Edmonton city council approves arena framework with Katz Group
EDMONTON – In a vote of 10-3, Edmonton city council voted in support of a downtown arena deal with the Katz Group.
Wednesday afternoon, city council approved a new framework for a $480 million arena to be owned by the City of Edmonton, and operated by the Katz Group, owner of the Edmonton Oilers.
“I am pleased that we have been able to reach an understanding that is both competitive and reasonable, and will sustain NHL hockey in Edmonton long-term,” said Mayor Stephen Mandel following the council vote.
“Edmonton is one of the best hockey markets in the NHL. A new downtown arena built under this framework is a first-rate commitment by the City to our downtown and to the game and to the team we love.”
The framework is very similar to the elements Council approved Oct. 2011, but includes the following changes:
– The additional $30 million for the arena over the previous framework will be split between the City and the Katz Group.
– The LRT connection, solely funded by the City, has been reduced from $17 million to $7 million.
– Katz Group will pay for the slightly increased costs of the Winter garden.
– The balance of the elements – pedestrian corridor, arena land, and community rink – are projected to remain at the same cost as previously estimated.
– The total cost of the project will be $601 million, an increase of $23 million over previous projections.
– Under the new framework, the City will own the arena and land, and the Katz Group will pay all operating costs and receive all revenues.

────

Using the article on the Edmonton arena framework, decide whether each statement below agrees with it. Reply yes or no for each one, and quote the exact words that settle it.
1. The Katz Group will own the new arena.
2. The City alone funds the LRT connection.
3. The total cost of the project has gone down compared with previous projections.

────

First-principles data

PET-OMat-S (machine-learned potential) predicts that Ca2CuRh3 (space group R-3m, No. 166) (remark: without LO-TO splitting) has a highest phonon wavenumber at q = 0 (without LO–TO splitting) of 250 1/cm.
DFT-HSE06 gives B2C2La3O2 (space group C2/m, No. 12) a DOS within ~0.2 eV of E_F of 0.121 states/eV per atom.
DFT-r2SCAN predicts that Ge2HfSi (space group Amm2, No. 38) has a mass density of 6.704 g/cc, a mean NN distance of 2.526 Å, a unit-cell parameter a of 2.991 Å, a b lattice parameter of 9.380 Å, a unit-cell parameter c of 12.42 Å and an average of the 4 shortest interatomic distances from the Hf site of 2.765 Å.
SevenNet-0 (machine-learned potential) predicts that BaO6Pb2Ti (space group F-43m, No. 216) has a minimum optical phonon frequency ω_min at the Γ point (imaginary modes negative) of -126.2 1/cm.
G0W0+BSE gives ordered LaTa0.5Nb0.5O4 (space group P2, No. 3) ([100], [010] shear strain component = +2.25%) (remark: doubtful) a binding energy of the first direct exciton of 0.941 eV and a real part of the complex refractive index at 589 nm with excitonic effects of 2.170.
mBJ predicts that ordered MgMo0.75W0.25N2 (space group Imm2, No. 44) (-3% equibiaxial strain in (001)) has a theoretical smallest valence-to-conduction band gap at the same k-point of 1.624 eV.
DFT-r2SCAN gives Ag2Ba2GaPbZn4 (space group C2, No. 5) a shortest bond length from Ga to its first coordination sphere of 2.524 Å and a longest Ga bond length in the first coordination shell of 2.632 Å.
DFT-r2SCAN predicts that AuMgSi2Sr (space group I-4m2, No. 119) has a ΔE_f of -0.53 eV/atom.
DFT-r2SCAN predicts that AsBa4Se3 (space group Pm-3m, No. 221) has a mean atomic volume of 36.8 A^3/atom.
DFT-HSE06 gives B1 cadmium(II) sulfide (at p = 5 GPa) a theoretical smallest valence-to-conduction band gap at the same k-point of 3.161 eV. As measured, CdS (P63mc) at ambient pressure has a band gap of 2.42 eV (bulk).
DFT-PBEsol predicts that BiPSc2 (space group P6_3/mmc, No. 194) has a DOS within ~0.2 eV of E_F of 0.667 states/eV per atom.
DFT-HSE06 gives AlBN4Y2 (space group P-6m2, No. 187) (same cell size and shape as In2AlBN4) a theoretical VBM–CBM gap of 0.00 eV.
rMS-RPBEl gives AlFe3Ge2 (space group P6/mmm, No. 191) (remark: doubtful: it includes the strain energy of another functional's geometry) a ΔE_f of -0.19 eV/atom.
EAM (force field) predicts that Au4Mg4Pt (space group I4/mmm, No. 139) (remark: doubtful: it relaxed to a cell whose proportions differ from the given one's by over 8%) has a stiffness matrix element C44 of 37.83 GPa, a Poisson's ratio (Hill) of 0.398, a polycrystalline longitudinal elastic wave velocity v_l of 3.222 km s⁻¹, a transverse acoustic velocity v_T in polycrystalline form of 1.324 km s⁻¹ and an elastic Debye temperature θ_D of 169.4 K.
DFT (LDA) predicts that HfTi3Si2 (space group Fmm2) has a DOS within ~0.2 eV of E_F of 0.533 states/eV per atom.
MACE-MPA-0 (machine-learned potential) gives Co2HfNiSi5 (space group P3m1, No. 156) (uniaxially strained by -1.6% along [0001]) an E(ε) − E(0) of 2.132 meV/atom and an axial stress under uniaxial loading (tensile positive) of -3.044 GPa.
DFT-HSE06 predicts that Ir3Ru13 (space group P4/mmm, No. 123) (same cell size and shape as Fe13Ir3) has a theoretical VBM–CBM gap of 0.00 eV.
PET-OMat-S (machine-learned potential) gives Br2Cl4KSbZn (space group C2, No. 5) a mean atomic volume of 32.2 A^3/atom.
PET-OMat-S (machine-learned potential) predicts that Ag8In3Sn (space group R3m, No. 160) (uniaxially strained by +2% along [0001]) has a mean atomic volume of 21.0 A^3/atom.
DFT (LDA) predicts that Fe3Se2Sn (space group P6_3/mmc, No. 194) has a ΔE_f of 0.00 eV/atom.
DFT-PBEsol gives Br6In2KSc (space group R3, No. 146) (R3-type order, 80% pairs of dissimilar atoms) a mean atomic volume of 34.4 A^3/atom.
rSCAN predicts that O6Pb2SnTi (space group P4/mmm, No. 123) has a mean atomic volume of 12.8 A^3/atom.
WC predicts that P2Rh2Y (space group P4/nmm, No. 129) has a mean atomic volume of 15.8 A^3/atom.
HSE06+BSE predicts that CH4N2Se (space group Pmc2_1, No. 26) has a binding energy of the first direct exciton of 1.250 eV, a spectral position of the lowest-energy bright exciton of 3.243 eV and a real part of the complex refractive index at 589 nm with excitonic effects of 2.021.
rVV10 gives C18H14O2Se2 (space group P-1, No. 2) a theoretical smallest valence-to-conduction band gap at the same k-point of 0.949 eV.
PET-OMat-S (machine-learned potential) predicts that V6Ru7 (space group R-3m) (+1.5% uniaxial strain along [0001]) has a mean atomic volume of 13.7 A^3/atom.
DFT-PBEsol gives AgCu3 (space group Pmmn, No. 59) a DOS within ~0.2 eV of E_F of 0.330 states/eV per atom, a VRH shear modulus G of 39.75 GPa, a Hill Young's modulus E_H of 109.6 GPa, a Poisson's ratio (Hill) of 0.378, a polycrystalline longitudinal elastic wave velocity v_l of 4.566 km s⁻¹ and a transverse acoustic velocity v_T in polycrystalline form of 2.020 km s⁻¹.
optPBE-vdW predicts that BeLiP (space group P6_3/mmc, No. 194) has a minimum optical phonon frequency ω_min at the Γ point (imaginary modes negative) of 109.2 1/cm.
GFN1-xTB (tight binding) gives SnGe7C2 (space group I-4m2) (-0.75% uniaxial strain along [100]) a DOS within ~0.2 eV of E_F of 0.198 states/eV per atom, an E(ε) − E(0) of -0.256 meV/atom and an axial stress under uniaxial loading (tensile positive) of 0.058 GPa.
SevenNet-l3i5 (machine-learned potential) predicts that Al4C6Ti3 (space group R-3m, No. 166) has a bulk elastic modulus of 195 GPa.
vdW-DF-cx predicts that ordered Zn0.8Hg0.2Se0.2Te0.8 (space group P1, No. 1) has a m_h* (harmonic average over directions) of 0.163 mₑ.
DFT-r2SCAN gives BaAg2SnSSe3 (space group Cm) a mass density of 5.583 g/cc, a mean NN distance of 2.620 Å, a unit-cell parameter a of 8.488 Å, a b lattice parameter of 10.23 Å, a unit-cell parameter c of 6.609 Å and an angle between the a and c axes of the conventional cell of 129.8 degrees.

Crystal  Space group  Case  Functional  Remark  Result
Ti7V  P-6m2  +2% biaxial strain in the (0001) plane, other dimensions held  MACE-MPA-0 (machine-learned potential)  -  strain energy per atom 12.82 meV atom⁻¹; mean in-plane stress (negative in compression) 5.879 GPa
ZrNbMoN3  P2_1/m  uniaxial [001] strain of +2%  MACE-MPA-0 (machine-learned potential)  doubtful: it relaxed to a cell whose proportions differ from the given one's by over 8%  strain energy per atom 4.214 meV atom⁻¹; σ_uniaxial (tensile > 0) 6.071 GPa
Sn2GeTe3  P-3m1  +3.6% [1-100]/[11-20] shear strain  PBE  -  strain energy per atom 4.212 meV atom⁻¹; τ 1.199 GPa
lutetium fluoride (LuF3)  P-3m1  uniaxial [0001] strain of -1.2%  SevenNet-0 (machine-learned potential)  -  strain energy per atom 1.939 meV atom⁻¹; σ_uniaxial (tensile > 0) -3.841 GPa
In2AlGaO6  R3  biaxial ε_∥ = -2%, (0001) plane  PET-OMat-S (machine-learned potential)  -  strain energy per atom 10.99 meV atom⁻¹; mean in-plane stress (negative in compression) -8.184 GPa
In2ScAlN4  Pm  biaxial ε_∥ = +2%, (100) plane  PET-OMAD-S (machine-learned potential)  -  strain energy per atom 9.411 meV atom⁻¹; mean in-plane stress (negative in compression) 5.311 GPa
Li6O2ClBr  P4/mmm  +1% biaxial strain in the (001) plane  r2SCAN  -  strain energy per atom 0.786 meV atom⁻¹; mean in-plane stress (negative in compression) 1.041 GPa
LaLuO3  P21/m  +2.4% biaxial strain in the (100) plane  PET-OMat-S+D3(BJ) (machine-learned potential)  -  strain energy per atom 11.14 meV atom⁻¹; mean in-plane stress (negative in compression) 4.995 GPa
CuP2BiSe6  P-31c  uniaxial [11-20] strain of +1.5%  PBE+D3(BJ)  -  strain energy per atom 0.797 meV atom⁻¹; σ_uniaxial (tensile > 0) 0.760 GPa
Zn3S2Se  Cc  uniaxial [100] strain of -1.6%  Stillinger-Weber (force field)  -  strain energy per atom 1.654 meV atom⁻¹; σ_uniaxial (tensile > 0) -1.561 GPa
Ca2ZnO3  Immm  +3.6% biaxial strain in the (001) plane, other dimensions held  PET-OMat-S (machine-learned potential)  -  strain energy per atom 26.68 meV atom⁻¹; mean in-plane stress (negative in compression) 8.553 GPa
Bi2RuFeO6  R3  uniaxial [0001] strain of -1.6%  CHGNet 0.3.0 (machine-learned potential)  -  strain energy per atom 0.613 meV atom⁻¹; σ_uniaxial (tensile > 0) -0.906 GPa
TiZr2Ta5Si4  Cmm2  uniaxial [010] strain of -2%  PET-MAD-S 1.6 (machine-learned potential)  -  strain energy per atom 5.747 meV atom⁻¹; σ_uniaxial (tensile > 0) -5.421 GPa
w-boron nitride  P6_3mc  biaxial ε_∥ = +1.5%, (10-10) plane  GFN1-xTB (tight binding)  -  strain energy per atom 8.125 meV atom⁻¹; mean in-plane stress (negative in compression) 14.31 GPa
TaNb2N3  Cm  biaxial ε_∥ = +1.5%, (001) plane  PET-OMAD-S (machine-learned potential)  -  strain energy per atom 8.555 meV atom⁻¹; mean in-plane stress (negative in compression) 8.586 GPa
3R-ScCuO2  -  uniaxial [0001] strain of -1.2%  PBEsol  -  strain energy per atom 1.817 meV atom⁻¹; σ_uniaxial (tensile > 0) -3.722 GPa
NbWO4  Cmmm  uniaxial [010] strain of -0.8%  PET-OMAD-S (machine-learned potential)  -  strain energy per atom 1.152 meV atom⁻¹; σ_uniaxial (tensile > 0) -4.126 GPa
M'-gadolinium tantalate  -  +4.5% (100) biaxial strain, out-of-plane dimension fixed  SevenNet-l3i5 (machine-learned potential)  -  strain energy per atom 40.40 meV atom⁻¹; mean in-plane stress (negative in compression) 9.661 GPa
Hf2ZrTiN4  R3m  uniaxial [11-20] strain of +1%  SevenNet-0 (machine-learned potential)  -  strain energy per atom 0.791 meV atom⁻¹; σ_uniaxial (tensile > 0) 2.277 GPa
FeSbO4  F222  +2.4% biaxial strain in the (100) plane, other dimensions held  r2SCAN  -  strain energy per atom 16.26 meV atom⁻¹; mean in-plane stress (negative in compression) 8.333 GPa
rutile titanium dioxide  -  uniaxial [001] strain of -1%  rSCAN  -  strain energy per atom 1.525 meV atom⁻¹; σ_uniaxial (tensile > 0) -4.193 GPa
CHfSiO6  P1  +2% biaxial strain in the (100) plane  PBEsol  -  strain energy per atom 6.722 meV atom⁻¹; mean in-plane stress (negative in compression) 4.644 GPa
Sc3GaAl2N6  Amm2  +1.2% biaxial strain in the (100) plane  PET-OMat-S+D3(BJ) (machine-learned potential)  -  strain energy per atom 3.766 meV atom⁻¹; mean in-plane stress (negative in compression) 4.118 GPa
B20 cobalt monosilicide  -  biaxial ε_∥ = +1%, (001) plane  PBE  -  strain energy per atom 2.531 meV atom⁻¹; mean in-plane stress (negative in compression) 3.799 GPa
RhPt  R-3m  -1.6% biaxial strain in the (0001) plane  r2SCAN  doubtful  strain energy per atom 11.11 meV atom⁻¹
indium monotelluride (InTe)  I4/mcm  +3% (001) biaxial strain, out-of-plane dimension fixed  SevenNet-l3i5 (machine-learned potential)  -  strain energy per atom 5.929 meV atom⁻¹; mean in-plane stress (negative in compression) 0.853 GPa
CoNi2GeAl2  P4mm  uniaxial [110] strain of +2.4%  PET-OMat-S (machine-learned potential)  -  strain energy per atom 3.003 meV atom⁻¹; σ_uniaxial (tensile > 0) 3.335 GPa
ordered Si0.5Ge0.25Sn0.25  Pmm2  biaxial ε_∥ = -2.4%, (001) plane  SevenNet-l3i5 (machine-learned potential)  -  strain energy per atom 9.941 meV atom⁻¹; mean in-plane stress (negative in compression) -2.731 GPa
GeSi5  C2/m  uniaxial [010] strain of -3%  Tersoff (force field)  -  strain energy per atom 8.131 meV atom⁻¹; σ_uniaxial (tensile > 0) -4.132 GPa
δ1-molybdenum mononitride  -  biaxial ε_∥ = -3%, (0001) plane  PET-OMat-S (machine-learned potential)  -  strain energy per atom 33.71 meV atom⁻¹; mean in-plane stress (negative in compression) -19.13 GPa
K2TaSbO6  P4/mmm  uniaxial [110] strain of +2%  r2SCAN  -  strain energy per atom 4.448 meV atom⁻¹; σ_uniaxial (tensile > 0) 5.881 GPa
Ti4GeSi7  C2  +3% uniaxial strain along [001]  PBEsol  -  strain energy per atom 10.56 meV atom⁻¹; σ_uniaxial (tensile > 0) 8.028 GPa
Simulation summary

compound, system, method, remark, result
Mo(110) (clean surface), "surface Mo atom (bonded to 10 Mo, and to N of the adsorbate; 0.1 Å above the adsorbate-free surface's top heavy atom; one of 2 alike) beside the adsorbed product of the step SiMe3* → SiMe2* + Me* (earlier: SiMe3(NMe2) dissociates at its bond to NMe2), adsorbed at an areal density of 0.89/nm²", r2SCAN on r2SCAN+rVV10 geometries, the product may have lower forms, Bader atomic charge q(Mo) in the electronic ground state 0.26 e; q_Bader(Mo) with the core hole (hole charge included) -0.18 e
clean amorphous InGaZnO₄, "N atom (bonded to 2 C and Hf, and to In of the surface) of intact adsorbed Hf(NMe2)4, adsorbed at an areal density of 0.86/nm²", r2SCAN ΔSCF on r2SCAN+rVV10 geometries, "its lab check passed, but had no case like this; one small patch, and a learned potential made the glass; partly dissociated, with a bond stretched by over 18%", nitrogen 1s ionisation energy referred to the adsorbate-free surface's vacuum level after calibration against a single measured line 403.89 eV
Cr single atom on defective free-standing 1H-WS₂ monolayer with a four-atom vacancy (1 W + 3 neighbouring S) cut from the upper side, "at the site where it settles coming from above, 77 atoms per repeat unit of the sheet", r2SCAN+rVV10, -, HOMO energy relative to the vacuum level on the atom's side -5.73 eV; LUMO energy relative to the vacuum level on the atom's side -5.29 eV
"EtCOOH adsorbed on Ru(0001), with a quarter layer of O in hcp hollows (2×2)", "non-dissociative adsorption, θ = 0.99 nm⁻²", vdW-DF2, -, shortest O(adsorbate)-Ru(surface) bond length 2.23 Å
"dissociative electron ionisation of an isolated TiH₂F₂ molecule giving neutral TiHF₂, H⁺ and 2 outgoing electrons", -, CCSD(T)//ωB97X-D3(BJ), not checked against measurements, 0 K thermochemical limit for the reaction 16.04 eV
amorphous SiOCN containing 11 atomic percent hydrogen (modeled as Si₄₀O₄₀N₁₈C₁₀H₁₄), "reaction Si-N + HCl → Si-Cl + H-N of one molecule with one Si-N bond, at a typical bond of length 1.74 Å, where the Si under attack has 3 O and 1 N neighbors and the departing N has 1 H and 2 Si, at 107° and 139° to the bond", transition-state theory on r2SCAN+rVV10, not checked against measurements; the glass is a bond-switching model; the attacked bond doesn't fully break; no tunnelling or back reaction, "pre-exponential factor including the ZPE term at 25 °C (log10 of the value in s⁻¹) 12.6; log10(k/s⁻¹) at 400 °C, with the molecule already next to the bond -2.4; common logarithm of the rate per bond in s⁻¹ at sorption equilibrium with 1 bar of gas at 400 °C -5.7; pre-exponential factor including the ZPE term at 400 °C (log10 of the value in s⁻¹) 12.1; log10(k/s⁻¹) at 900 °C, with the molecule already next to the bond 3.6; common logarithm of the rate per bond in s⁻¹ at sorption equilibrium with 1 bar of gas at 900 °C -1.0"
monoclinic ZrO₂(-111) hydroxylated to 4.5 bridged OH groups/nm², "surface Zr atom (bonded to 6 O, and to O of the adsorbate; 1.6 Å below the adsorbate-free surface's top heavy atom) beside reacted BuPO3H2 (split into C4H10O3P (on Zr) and H (on O)), adsorbed at an areal density of 0.75/nm²", r2SCAN on r2SCAN+rVV10 geometries, other products may be lower, Bader atomic charge q(Zr) in the electronic ground state 2.65 e; q_Bader(Zr) with the core hole (hole charge included) 2.70 e
neutral gas-phase Na atom, "unrestricted Kohn–Sham, lowest solution located", scalar-relativistic r2SCAN, -, net number of unpaired spins 1; highest occupied orbital energy -3.11 eV
"O-vacancy complex with 2 N in place of 2 neighboring O, near the interface between amorphous Al₂O₃ and the amorphous InGaZnO₄ beneath it", "a-Al₂O₃ side of interface 1, d = 0.6 Å", r2SCAN, one site in one model; a nearby site is lower; a lower state of another sort isn't counted; the defect moves or rebonds away from this site; includes a wider rearrangement of the stack; the same calculation in HSE06 missed its lab check, "Et − Ev (+4/+1), a-InGaZnO₄ 0.85 eV; Et − Ev (+4/0), a-InGaZnO₄ 0.88 eV"
O vacancy in the near-interface region of SiO₂ on polar-face 4H-SiC, "a-SiO₂/4H-SiC(000-1) C-face, interface 2, 3.8 Å into the a-SiO₂, site bonded to 2 Si", r2SCAN, one site in one model; a metastable level in HSE06; the same calculation in HSE06 missed its lab check, (+2/+1) charge transition level above the VBM of 4H-SiC 1.55 eV; (+1/0) charge transition level above the VBM of 4H-SiC 0.34 eV
TaF₅* + AlI₂* → TaF₄* + AlFI₂* step on the (110) surface of Al₃Ta with Al termination, -, rev-vdW-DF2, -, "Ta-F bond length in the transition state (breaking bond) 2.60 Å; r(F···Al) of the newly forming bond in the transition structure 2.63 Å; magnitude of the TS imaginary frequency with the slab atoms held fixed 150 cm^-1; q_ads(TS), net Bader charge -2.59 e; ZPE correction to the forward barrier -0.02 eV"
O₂ on W(110) with one threefold-hollow O per two surface W atoms in a (2×1) arrangement, "coverage 0.88 per nm², reacted: split into 2 × O (on W), 1 O-O bond opened", vdW-DF2, not checked against measurements; other products may be lower, "reaction energy for chemisorption from the gas, with reaction at the surface (negative = exothermic) -7.41 eV"
the reaction NHN* → NH* + N* on Rh(111), -, harmonic transition-state theory on RPBE//rev-vdW-DF2, -, "base-10 logarithm of the forward reaction rate constant in s⁻¹ at 200 °C 0.7; base-10 logarithm of the forward reaction rate constant in s⁻¹ at 300 °C 2.9; base-10 logarithm of the forward reaction rate constant in s⁻¹ at 400 °C 4.4; log10 of the reverse rate constant in s⁻¹ at 300 °C, per site at unit coverages -7.6"
vitreous Si₃N₄, "reaction Si-N + H2S → Si-SH + H-N of one molecule with one Si-N bond, breaking one 1.78 Å bond, chosen for its low saddle-point energy, between an attacked Si with 4 N ligands and a leaving N linking 3 Si at 116° and 125° to the bond", PBE0-D3(BJ) on r2SCAN+rVV10 geometries, the same calculation in r2SCAN+rVV10 missed its lab check on reaction energies; a learned potential made the glass; other bonds change too; the molecule splits at another bond first; the attacked bond doesn't fully break, reaction energy relative to the gas-phase molecule and the pristine glass (negative = exothermic) 1.89 eV
the gas-phase dissociative ionization e⁻ + RhMeF → RhMe⁺ + F + 2 e⁻, -, B2GP-PLYP-D3(BJ)//ωB97X-D3(BJ), not checked against measurements; spin-contaminated, 0 K thermochemical limit for the reaction 11.78 eV
"SiH2Me2 adsorbed on hydroxylated α-Al2O3(0001), with 15.3 bridging OH per nm²", "non-dissociative adsorption, θ = 0.73 nm⁻²", rev-vdW-DF2//r2SCAN+rVV10, not checked against measurements, adsorption energy (negative if bound) -0.37 eV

────

(EXPECTED OUTPUT)
1. No: "the City will own the arena and land"
2. Yes: "The LRT connection, solely funded by the City"
3. No: "an increase of $23 million over previous projections"